ABOUT THIS EXERCISE -
A word-for-word transcript of the closing lines is required: from the one with "yttrium scandium gallium" through the final line of the data.
GIVEN INFORMATION section start
Crystal; Symmetry; System; Method; Computed Eg [eV]; lab value
CuSn3O4; P4mm; +1.6% biaxial strain in the (001) plane; PBEsol+D3(BJ); 0.00; -
yttrium scandium gallium nitride Y2Sc5GaN8; P4/mmm; +2% biaxial strain in the (001) plane; HSE; 1.12; -
Pt3Se4S2; -; isolated sheet; HSE06@PBE; 2.10; -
GIVEN INFORMATION section end
SOLUTION TO THIS EXERCISE -
yttrium scandium gallium nitride Y2Sc5GaN8; P4/mmm; +2% biaxial strain in the (001) plane; HSE; 1.12; -
Pt3Se4S2; -; isolated sheet; HSE06@PBE; 2.10; -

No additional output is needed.